Another journey of discovery in the last few months was in relation to the fate of my father's oldest brother, William Thurman Price who was imprisoned by the Japanese for three years in World War II and then died in the sinking of the Japanese "hellship", Shinyo Maru, on September 7, 1944. Up until now, that was all that was known. However, because of the desire to know, I was able to provide my father and his surviving siblings more than they've ever known, including pictures of the actual ship, and the discovery that he was forced through the infamous Bataan Death March. In knowing, there was the satisfaction of closure; a sense that they could understand. From them came a deep appreciation for having received what they have not had--knowledge of the truth; certainty of what actually happened and an opportunity to understand the depths of his sacrifice and his heroism.


When we don't know where we came from, there is something unfinished. If we can get a hint of our origins, we inevitably want to know more...we need to know more. There is a reason for this. As a matter of fact, this longing, this determination is strong argument for the existence of God. Why this urge to know if there is nothing to be known? Why the desire to discover if it leads to nowhere...to nothingness? There is a desire to know because there is something to be known; there is Someone to be known...and deep down, we all know it. It appears that more and more people are realizing this as those who question the veracity of Darwinism, a theory and a map that truly leads to nowhere, continues to grow.

The simple fact is, our appetites for truth will not be satisfied with nothingness. We cannot fool ourselves into believing that we are here by accident and the very functions of our bodies and our minds developed by chance. Like sea-turtles, instinctively making their way to the sea after birth, we all arrive on this earth with a built-in quest for something that will satisfy our longing to know and to have purpose. Sadly, like many of those turtles, we don't all make it to the sea, but we all know that the little hole in the sand we came out of is not the end of our journey. Ballard was right, we are all scientists--that fact alone should be a clue into the depths of human purpose and origins pushing us on to the truth that purpose [A result or effect that is intended or desired; an intention.] can only be imbued by intelligence; One who intends and/or desires.

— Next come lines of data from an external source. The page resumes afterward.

Si -0.825 8.825 6.673
Si 5.603 8.825 6.673
Mo 1.581 1.583 7.321
Mo 8.009 1.583 7.321
Mo 4.793 4.797 7.321
Mo 11.22 4.797 7.321
Mo 1.576 8.011 7.321
Mo 8.004 8.011 7.321
Si 3.982 0.769 7.968
Si 10.41 0.769 7.968
Si 0.765 3.983 7.968
Si 7.193 3.983 7.968
Si 3.977 7.197 7.968
Si 10.404 7.197 7.968
Si 3.196 3.199 8.641
Si 9.624 3.199 8.641
Si -0.02 6.413 8.641
Si 6.407 6.413 8.641
Si 3.191 9.627 8.641
Si 9.619 9.627 8.641
Mo 5.597 2.385 9.289
Mo 12.024 2.385 9.289
Mo 2.38 5.599 9.289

The words of C. S. Lewis are true not only in relation to our physical appetites, but also in relation to the unsatisfactory explanations that some people will settle for in their quest for answer to origins:
'Indeed, if we consider the unblushing promises of reward and the staggering nature of the rewards promised in the Gospels, it would seem that Our Lord finds our desires, not too strong, but too weak. We are half-hearted creatures, fooling about with drink and sex and ambition when infinite joy is offered us, like an ignorant child who wants to go on making mud pies in a slum because he cannot imagine what is meant by the offer of a holiday at the sea. We are far too easily pleased.'
There are some who cannot imagine the "holiday at the sea" offered in Scripture, so they determine that the "slums" they see are all there is. One who has never seen the sea cannot comprehend what it must look like (or even know if it really even exists). However, in Christ we hear from One who has been there and promised of its existence and provided a way to get there. The question is, will we use our God-given sense of discovery to find it, or will we go on foolishly making mud pies in the slums, being far too easily pleased?